WATCH: IDF officer gets prison for throwing stones at journalists

The incident is not the first time Israeli security officials have been documented attacking journalists at West Bank protests, and in the village of Nabi Saleh.

An IDF officer videotaped throwing rocks at Israeli and Palestinian photojournalists last week was sentenced to two weeks in prison. A second officer was sentenced to 30 days confinement on base.

In a video first published by +972 and Activestills on Friday, a deputy company commander can be seen throwing rocks at a freelance Israeli photojournalist and a Palestinian photographer who works for Agence France‑Presse (AFP). One of the officers also tackled the Israeli photographer, Haim Schwarczenberg.

A brigade-level disciplinary hearing sentenced the two officers from the Kfir Brigade for their conduct, Haaretz reported.

Before watching video of the incident provided to it by +972, the IDF Spokesperson described the officers’ behavior toward the journalists as “reasonable force.”

After watching the +972 video, the military spokesperson said the incident would be looked into and later told Haaretz that “the behavior seen in the video is reprehensible.”

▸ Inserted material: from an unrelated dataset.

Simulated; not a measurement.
{"material": "amorphous SiO₂/largely crystalline HfO₂ with an oxide layer of 75% P and 25% Pa", "family": "dipole layers between amorphous silica and largely crystalline hafnia", "design": {"dopant": "P", "codopant": "Pa", "share": 25}, "added_cations_1e14_per_cm2": {"P": 5.44, "Pa": 1.81}, "method": "Learned potentials made this structure. NEP89 quenched the two films, and PET-MAD relaxed them, and then, with every mass set to 25 u, melted the middle of the stack at 5000 K, held it at 3200 K for 4.5 ps, cooled it to 1400 K in 9 ps and then to 100 K, and relaxed it. r²SCAN at 500 eV (PAW, Γ point, dipole correction) then relaxed it for up to 12 steps, towards 0.12 eV/Å. Atoms tagged 0 stayed where the potentials put them, and those tagged 2 moved as one body. The undoped stacks' and crystalline oxides' values were calculated beforehand in the DFT code, with the same PAW files. A threshold shift is the vacuum step of a blank, which is the same stack with a layer of HfO₂, less this stack's. In trials with P alone, no chain of bonds joined the silica to the hafnia in 3 of 16 cells. The shift of such a cell is that of two separate faces with the oxide between them, and not of a bonded gate stack.", "check_against_measurements": "This method missed its check: for six elements, differences between mean shifts were 0.32 V off, where 0.25 was allowed and predicting no change gives 0.44. That supports a large change's direction, and not its size. The other quantities are unchecked. No measured shift was compared for P. No measured shift was compared for Pa.", "limits": "There is no silicon channel, gate metal or fixed charge, and the layer was put at the interface by hand. The potentials have no explicit long-range electrostatics. PET-MAD's energies favour large dipoles more than r²SCAN's do, so it probably exaggerates differences between layers. The slab's free faces can set its gap. The melt's height is fixed by an assumed volume for each oxide, which the added thickness mostly repeats.", "note": "This is one small glass. Its step scatters from glass to glass by 0.6 to 1.2 V, depending on the layer, so only the mean of many is a prediction. A state's shares are as the DFT code divides it among the atoms, and another division would give other shares.", "zero_of_the_shifts": "The blank only adds HfO₂ to HfO₂, which should shift nothing, yet its vacuum step lies 0.26 ± 0.05 V from that of the stack with no layer, for an unknown cause. So the zero of these shifts is unsure by about that much, and those from the blank were mostly more negative than the measured ones.", "threshold_shift_of_all_cells_V": {"mean": -0.594, "standard_error": 0.094, "cells": 126, "mean_from_the_stack_with_no_layer": -0.326}, "r2SCAN": {"vacuum_step_hafnia_less_silica_eV": -0.791, "slab_gap_eV": 2.397, "highest_filled_state_shares": {"O": 0.85, "Si": 0.01, "Hf": 0.01, "P": 0.0, "Pa": 0.13}, "lowest_empty_state_shares": {"O": 0.1, "Si": 0.0, "Hf": 0.0, "P": 0.0, "Pa": 0.9}, "threshold_shift_V": -0.78, "largest_force_left_eV_per_angstrom": 1.141, "dopants": {"P": {"effective_coordination_number": 3.86, "oxygen_bond_angstrom": 1.54, "share_of_its_oxygens_on_Si": 0.3, "share_of_its_oxygens_on_Hf": 0.39}, "Pa": {"effective_coordination_number": 4.71, "oxygen_bond_angstrom": 2.148, "share_of_its_oxygens_on_Si": 0.09, "share_of_its_oxygens_on_Hf": 0.36}}, "Si_O_Si_bridges": 43, "oxygens_on_one_Si": 10, "O_O_bonds": 0}, "structure_from_the_learned_potentials": {"cell_angstrom": [10.5, 10.5, 30.0], "elements": "O Si Si O O Si Si O O Si O O O O O O Si Si O O O O O Si O O O O O Si O O Si Si Si O O O O O Si O Si O O Si O Si O O O O O O Si Si Si O Si O Si O O O O O Si Si Si O O O O O O O Hf O O Hf Hf O Hf O Hf O O Hf O O O Hf O O Hf O Hf O O Hf O O O O Hf O O O Hf Hf O O O Hf O Hf O Hf O O O Hf O Hf O Hf O O O Hf O O Hf O O Hf O Hf O O O Hf O O O O P O O P O P O O O O O Pa P O O Pa O O O O O O O O P P", "tags": "0111011010010010000011001111000001011000110100110100011000110100110110001221211212112121121222211112112222122112222121112112211212111221221121221111111111111111111111111111", "positions_angstrom": [[3.617, 1.126, 7.229], [9.822, 2.233, 11.489], [7.372, 4.076, 10.931], [8.825, 3.467, 11.281], [2.63, 7.328, 5.402], [4.766, 4.335, 12.102], [2.46, 2.204, 11.3], [6.095, 4.151, 5.639], [6.359, 3.997, 12.223], [1.507, 3.139, 6.025], [9.418, 0.23, 5.856], [1.654, 8.213, 9.715], [2.141, 4.634, 5.786], [0.182, 6.115, 5.848], [6.492, 3.086, 9.934], [10.441, 2.784, 5.693], [6.279, 2.517, 5.829], [1.749, 6.162, 6.178], [7.219, 9.412, 6.708], [8.988, 1.961, 7.779], [2.671, 0.193, 14.664], [8.819, 3.264, 14.745], [2.459, 2.173, 5.128], [8.832, 9.543, 6.809], [3.574, 3.321, 11.716], [4.163, 7.97, 11.121], [7.314, 0.161, 9.468], [4.525, 9.696, 13.093], [9.32, 8.074, 6.412], [2.61, 7.685, 8.498], [4.846, 8.746, 6.169], [6.202, 2.205, 7.428], [6.778, 5.261, 6.63], [5.168, 8.565, 12.218], [9.443, 6.507, 6.784], [9.604, 1.209, 10.27], [7.212, 1.346, 14.503], [1.699, 2.822, 7.62], [9.465, 6.393, 8.416], [7.808, 2.2, 5.378], [6.977, 9.085, 9.829], [4.799, 5.382, 10.849], [3.26, 8.761, 5.945], [8.269, 8.112, 9.974], [5.09, 1.649, 5.113], [9.194, 1.832, 6.154], [2.722, 1.788, 9.75], [3.632, 0.483, 13.408], [9.324, 9.931, 8.307], [7.828, 5.571, 10.444], [3.969, 6.852, 8.811], [2.619, 8.9, 7.423], [6.53, 4.688, 8.129], [9.212, 1.556, 12.897], [5.637, 1.754, 15.026], [3.077, 2.262, 8.256], [6.088, 8.315, 7.075], [6.265, 6.781, 6.585], [8.936, 6.649, 9.911], [0.889, 2.638, 11.551], [3.602, 1.123, 5.598], [4.773, 1.634, 13.651], [8.343, 5.433, 6.285], [1.749, 6.509, 7.786], [2.726, 0.877, 12.144], [6.395, 9.113, 11.341], [5.746, 3.326, 8.506], [8.762, 0.793, 8.962], [3.838, 6.569, 10.434], [5.972, 8.356, 8.708], [3.092, 10.142, 5.095], [4.138, 3.494, 8.356], [2.066, 0.728, 19.343], [0.322, 7.898, 22.881], [0.37, 9.65, 24.836], [8.282, 6.117, 15.787], [1.736, 9.648, 23.361], [5.55, 7.347, 13.289], [9.56, 2.722, 21.158], [6.985, 2.641, 23.38], [0.145, 7.614, 20.886], [5.574, 0.896, 22.891], [0.473, 1.11, 20.683], [9.558, 0.864, 15.161], [9.577, 4.392, 24.472], [8.894, 8.21, 20.123], [8.429, 9.646, 24.901], [0.358, 4.304, 20.763], [6.845, 0.84, 19.095], [8.097, 4.391, 23.093], [4.37, 5.022, 17.692], [6.985, 6.142, 23.379], [3.172, 9.646, 24.896], [8.431, 6.145, 24.901], [1.736, 2.647, 23.358], [6.754, 9.658, 21.204], [5.457, 8.087, 20.802], [5.603, 3.234, 15.624], [8.915, 10.09, 17.21], [6.988, 9.643, 23.375], [2.763, 3.277, 14.594], [4.271, 2.252, 20.036], [5.615, 2.641, 24.852], [5.57, 4.391, 22.893], [1.735, 6.148, 23.361], [2.851, 7.898, 23.077], [9.522, 5.835, 20.586], [8.1, 7.893, 23.088], [9.575, 7.894, 24.471], [7.904, 6.362, 19.504], [6.681, 6.399, 21.043], [5.571, 7.887, 22.893], [8.43, 2.641, 24.905], [9.577, 0.895, 24.47], [5.616, 6.14, 24.852], [2.734, 9.238, 19.496], [0.32, 4.397, 22.88], [5.581, 0.991, 20.736], [1.404, 6.096, 21.342], [1.931, 4.999, 19.116], [0.372, 2.647, 24.837], [2.61, 2.765, 19.175], [3.051, 2.344, 17.296], [4.318, 4.395, 24.473], [5.615, 9.644, 24.842], [7.949, 9.579, 18.95], [1.755, 2.736, 21.259], [2.854, 0.896, 23.075], [6.925, 2.468, 21.139], [4.318, 7.894, 24.473], [1.194, 9.501, 21.047], [4.413, 5.126, 13.492], [8.273, 2.361, 19.653], [2.85, 4.4, 23.077], [0.371, 6.145, 24.838], [3.028, 0.44, 16.539], [0.324, 0.901, 22.879], [4.32, 0.894, 24.472], [9.311, 0.493, 19.78], [0.498, 2.864, 19.183], [8.102, 0.894, 23.085], [4.717, 7.032, 17.577], [3.173, 2.647, 24.888], [3.173, 6.148, 24.893], [0.071, 5.978, 17.82], [0.771, 0.527, 16.896], [8.659, 1.838, 14.315], [10.348, 6.602, 10.745], [2.503, 6.598, 17.189], [1.183, 7.398, 11.017], [9.165, 2.032, 17.346], [4.327, 6.642, 14.017], [6.4, 7.952, 16.304], [8.464, 7.628, 17.768], [3.412, 9.282, 17.61], [1.33, 7.578, 19.149], [4.626, 6.38, 15.512], [3.583, 4.172, 15.975], [1.51, 6.245, 18.27], [1.083, 8.265, 12.17], [3.977, 7.468, 19.506], [9.504, 4.303, 16.752], [6.665, 6.006, 17.721], [3.027, 7.25, 13.77], [4.202, 9.805, 20.692], [2.287, 6.223, 10.923], [6.369, 8.216, 19.013], [8.36, 4.254, 18.788], [4.979, 0.704, 16.067], [0.769, 4.03, 16.215], [9.795, 0.74, 16.745], [7.48, 6.987, 16.746]]}, "structure_after_r2SCAN": {"cell_angstrom": [10.5, 10.5, 30.0], "elements": "O Si Si O O Si Si O O Si O O O O O O Si Si O O O O O Si O O O O O Si O O Si Si Si O O O O O Si O Si O O Si O Si O O O O O O Si Si Si O Si O Si O O O O O Si Si Si O O O O O O O Hf O O Hf Hf O Hf O Hf O O Hf O O O Hf O O Hf O Hf O O Hf O O O O Hf O O O Hf Hf O O O Hf O Hf O Hf O O O Hf O Hf O Hf O O O Hf O O Hf O O Hf O Hf O O O Hf O O O O P O O P O P O O O O O Pa P O O Pa O O O O O O O O P P", "tags": "0111011010010010000011001111000001011000110100110100011000110100110110001221211212112121121222211112112222122112222121112112211212111221221121221111111111111111111111111111", "positions_angstrom": [[3.617, 1.126, 7.229], [9.924, 2.197, 11.551], [7.417, 4.02, 10.958], [8.84, 3.373, 11.374], [2.63, 7.328, 5.402], [4.802, 4.318, 12.121], [2.561, 2.14, 11.313], [6.095, 4.151, 5.639], [6.395, 3.999, 12.242], [1.507, 3.139, 6.025], [9.418, 0.23, 5.856], [1.677, 8.176, 9.752], [2.141, 4.634, 5.786], [0.182, 6.115, 5.848], [6.532, 3.071, 9.923], [10.441, 2.784, 5.693], [6.279, 2.517, 5.829], [1.749, 6.162, 6.178], [7.219, 9.412, 6.708], [8.988, 1.961, 7.779], [2.962, 0.044, 14.665], [9.408, 3.375, 14.975], [2.459, 2.173, 5.128], [8.832, 9.543, 6.809], [3.621, 3.292, 11.761], [4.186, 7.839, 11.203], [7.334, 0.138, 9.49], [4.686, 9.616, 13.069], [9.32, 8.074, 6.412], [2.61, 7.685, 8.498], [4.846, 8.746, 6.169], [6.202, 2.205, 7.428], [6.778, 5.261, 6.63], [5.256, 8.441, 12.233], [9.443, 6.507, 6.784], [9.611, 1.178, 10.325], [7.565, 1.632, 14.517], [1.699, 2.822, 7.62], [9.465, 6.393, 8.416], [7.808, 2.2, 5.378], [7.009, 9.051, 9.82], [4.831, 5.305, 10.814], [3.26, 8.761, 5.945], [8.304, 8.08, 9.94], [5.09, 1.649, 5.113], [9.194, 1.832, 6.154], [2.8, 1.746, 9.748], [3.863, 0.444, 13.41], [9.324, 9.931, 8.307], [7.9, 5.504, 10.457], [3.969, 6.852, 8.811], [2.619, 8.9, 7.423], [6.53, 4.688, 8.129], [9.607, 1.63, 13.089], [5.931, 1.866, 14.882], [3.077, 2.262, 8.256], [6.088, 8.315, 7.075], [6.265, 6.781, 6.585], [8.963, 6.617, 9.916], [0.993, 2.595, 11.502], [3.602, 1.123, 5.598], [5.102, 1.543, 13.515], [8.343, 5.433, 6.285], [1.749, 6.509, 7.786], [2.901, 0.843, 12.168], [6.454, 8.985, 11.326], [5.746, 3.326, 8.506], [8.778, 0.792, 8.989], [3.864, 6.495, 10.417], [5.972, 8.356, 8.708], [3.092, 10.142, 5.095], [4.138, 3.494, 8.356], [2.948, 1.272, 19.699], [1.248, 8.428, 23.161], [1.296, 10.179, 25.116], [8.406, 5.732, 16.174], [2.662, 10.178, 23.641], [5.686, 7.231, 13.303], [10.454, 3.291, 21.455], [7.911, 3.171, 23.66], [1.056, 8.116, 21.184], [6.5, 1.426, 23.171], [1.419, 1.663, 20.95], [9.772, 0.936, 15.443], [10.503, 4.922, 24.752], [9.9, 8.66, 20.21], [9.355, 10.175, 25.181], [1.271, 4.824, 21.052], [7.637, 1.448, 19.439], [9.022, 4.921, 23.373], [4.645, 4.83, 17.974], [7.911, 6.672, 23.659], [4.098, 10.176, 25.176], [9.357, 6.675, 25.181], [2.662, 3.177, 23.638], [7.679, 10.179, 21.441], [6.342, 8.536, 21.009], [5.788, 3.394, 15.361], [9.502, 10.385, 17.677], [7.914, 10.173, 23.655], [3.135, 2.667, 14.916], [5.122, 2.829, 20.293], [6.541, 3.171, 25.132], [6.496, 4.92, 23.173], [2.661, 6.678, 23.641], [3.777, 8.428, 23.357], [10.41, 6.334, 20.912], [9.026, 8.423, 23.368], [10.501, 8.424, 24.751], [8.796, 6.853, 19.806], [7.58, 6.898, 21.382], [6.497, 8.417, 23.172], [9.356, 3.171, 25.185], [10.503, 1.424, 24.75], [6.542, 6.669, 25.132], [3.555, 9.764, 19.686], [1.246, 4.926, 23.16], [6.368, 1.566, 21.033], [2.34, 6.638, 21.627], [2.659, 5.522, 19.439], [1.298, 3.177, 25.117], [3.529, 3.362, 19.304], [3.562, 2.55, 17.478], [5.244, 4.925, 24.753], [6.54, 10.173, 25.122], [8.704, 10.202, 19.57], [2.665, 3.288, 21.523], [3.78, 1.425, 23.355], [7.786, 3.003, 21.476], [5.244, 8.424, 24.753], [2.107, 9.978, 21.308], [4.359, 5.098, 13.504], [9.135, 2.893, 20.024], [3.775, 4.93, 23.357], [1.297, 6.675, 25.118], [3.343, 0.766, 16.467], [1.25, 1.431, 23.159], [5.246, 1.424, 24.752], [10.159, 1.053, 20.179], [1.372, 3.343, 19.435], [9.028, 1.424, 23.365], [5.201, 6.803, 17.801], [4.099, 3.176, 25.168], [4.099, 6.678, 25.173], [0.804, 6.33, 18.046], [1.25, 0.87, 16.978], [9.058, 2.0, 14.504], [10.372, 6.577, 10.752], [3.163, 6.962, 17.396], [1.238, 7.307, 11.032], [9.794, 2.372, 17.566], [4.536, 6.584, 14.177], [6.752, 7.711, 16.616], [9.075, 7.485, 17.764], [3.709, 9.862, 17.779], [2.106, 8.035, 19.36], [5.045, 6.176, 15.58], [3.846, 4.114, 15.972], [2.194, 6.696, 18.527], [1.217, 8.076, 12.255], [4.902, 7.912, 19.568], [10.222, 4.588, 17.007], [7.115, 6.129, 18.386], [3.261, 7.273, 14.156], [5.161, 10.285, 20.791], [2.308, 6.117, 10.863], [7.466, 8.622, 19.394], [9.264, 4.682, 18.994], [5.346, 0.902, 16.015], [1.483, 4.428, 16.296], [10.26, 1.005, 16.98], [7.872, 6.824, 17.13]]}, "run_times": ["melt and quench of 2 cells with the learned potential PET-MAD, 64 runs (172 atoms): 2,131 to 17,304 s each on 4 vCPUs (AMD EPYC, Intel Xeon).", "r²SCAN relaxation, 128 runs (172 atoms): 285 to 2,963 s each on 16 vCPUs (AMD EPYC, Intel Xeon).", "HSE06 single point, 4 runs (172 atoms): 396 to 627 s each on 16 vCPUs (AMD EPYC)."]}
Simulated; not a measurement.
{"series": "Adatoms on Mo(110) with Mn in a quarter of its top layer", "what_changes": "the adatom", "about": "These values are gathered from the members' own records, and the series may have further members that aren't given here. A pair of members is compared in the methods that have both. The methods disagree on it if two put it in opposite orders, each by more than any stated margin, and it's otherwise too close to tell if one is within that margin. Signs are counted likewise. A percentage is null where the mean size is within the margin. Agreement between methods doesn't show that they're right.", "quantities": [{"quantity": "barrier for hopping, in the easiest direction, in eV", "methods_and_checks": ["Plane-wave PAW in the DFT code. Sites and paths were searched on a learned potential that was corrected to each member's first method, and were converged in every semilocal one, while any hybrid's values are single points. A barrier for hopping is the highest saddle on the lowest route that was found from the adatom's lowest site to a copy of it, less that site's energy. On flat faces, mostly of metals, r²SCAN+rVV10's barriers have a median error of 28% against 84 measurements, which misses our mark of 20%. No strained, capped, alloyed or partly covered metal was among them."], "members": [{"member": "Cu", "PBEsol": 0.409, "r²SCAN+rVV10": 0.369, "RPBE": 0.293}, {"member": "Mo", "PBEsol": 1.106, "r²SCAN+rVV10": 0.399, "RPBE": 0.698}, {"member": "Ru", "note": "Its own record lists a doubt.", "PBEsol": 0.813, "r²SCAN+rVV10": 0.868, "RPBE": 0.649}], "agreement": {"margin": 0.02, "all methods": {"on_each_member's_sign": {"agree": 3, "disagree": 0}, "on_each_pair's_order": {"agree": 2, "disagree": 1}}, "r²SCAN+rVV10 against PBEsol": {"on_each_member's_sign": {"agree": 3, "disagree": 0}, "on_each_pair's_order": {"agree": 2, "disagree": 1}, "mean_difference": -0.231, "mean_absolute_difference_as_percent_of_the_mean_size": 34.5, "mean_absolute_difference_in_changes_between_members_as_percent_of_their_mean_size": 109.3}, "RPBE against PBEsol": {"on_each_member's_sign": {"agree": 3, "disagree": 0}, "on_each_pair's_order": {"agree": 3, "disagree": 0}, "mean_difference": -0.229, "mean_absolute_difference_as_percent_of_the_mean_size": 29.6, "mean_absolute_difference_in_changes_between_members_as_percent_of_their_mean_size": 41.9}}}, {"quantity": "adsorption energy, in eV", "methods_and_checks": ["Plane-wave PAW in the DFT code. Sites and paths were searched on a learned potential that was corrected to each member's first method, and were converged in every semilocal one, while any hybrid's values are single points. An adsorption energy is from the clean slab and the free atom, and is negative where the atom binds. Against 26 measured adsorption energies of metal atoms, nearly all on metals, r²SCAN+rVV10's median error is 26% (0.53 eV; always guessing the measured median gives 15%), and it binds too strongly in 21. That misses our mark of 10%."], "members": [{"member": "Cu", "PBEsol": -3.813, "r²SCAN+rVV10": -3.684, "RPBE": -2.922}, {"member": "Mo", "PBEsol": -6.204, "r²SCAN+rVV10": -4.452, "RPBE": -4.644}, {"member": "Ru", "note": "Its own record lists a doubt.", "PBEsol": -7.199, "r²SCAN+rVV10": -6.086, "RPBE": -5.641}], "agreement": {"margin": 0.02, "all methods": {"on_each_member's_sign": {"agree": 3, "disagree": 0}, "on_each_pair's_order": {"agree": 3, "disagree": 0}}, "r²SCAN+rVV10 against PBEsol": {"on_each_member's_sign": {"agree": 3, "disagree": 0}, "on_each_pair's_order": {"agree": 3, "disagree": 0}, "mean_difference": 0.998, "mean_absolute_difference_as_percent_of_the_mean_size": 17.4, "mean_absolute_difference_in_changes_between_members_as_percent_of_their_mean_size": 47.9}, "RPBE against PBEsol": {"on_each_member's_sign": {"agree": 3, "disagree": 0}, "on_each_pair's_order": {"agree": 3, "disagree": 0}, "mean_difference": 1.34, "mean_absolute_difference_as_percent_of_the_mean_size": 23.3, "mean_absolute_difference_in_changes_between_members_as_percent_of_their_mean_size": 19.8}}}]}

Although the IDF Spokesperson’s Unit provided +972 with two separate statements on the video last week, it has yet to respond to our queries following the sentencing of the two officers. This post will be updated if and when a response is received.

The incident is far from the first time Israeli security officials have been documented attacking journalists and human rights workers in Nabi Saleh and at other regular protests in the West Bank.

Israel is currently imprisoning or detaining 20 Palestinian journalists, including some who are held without charge or trial under administrative detention, according to the Palestinian Journalists’ Syndicate.

Late last year the Israeli cabinet approved a draft measure that would increase the criminal penalty for stone-throwing to 20 years in prison. The measure would not apply to the West Bank, however, which due to its status as occupied territory falls under military law.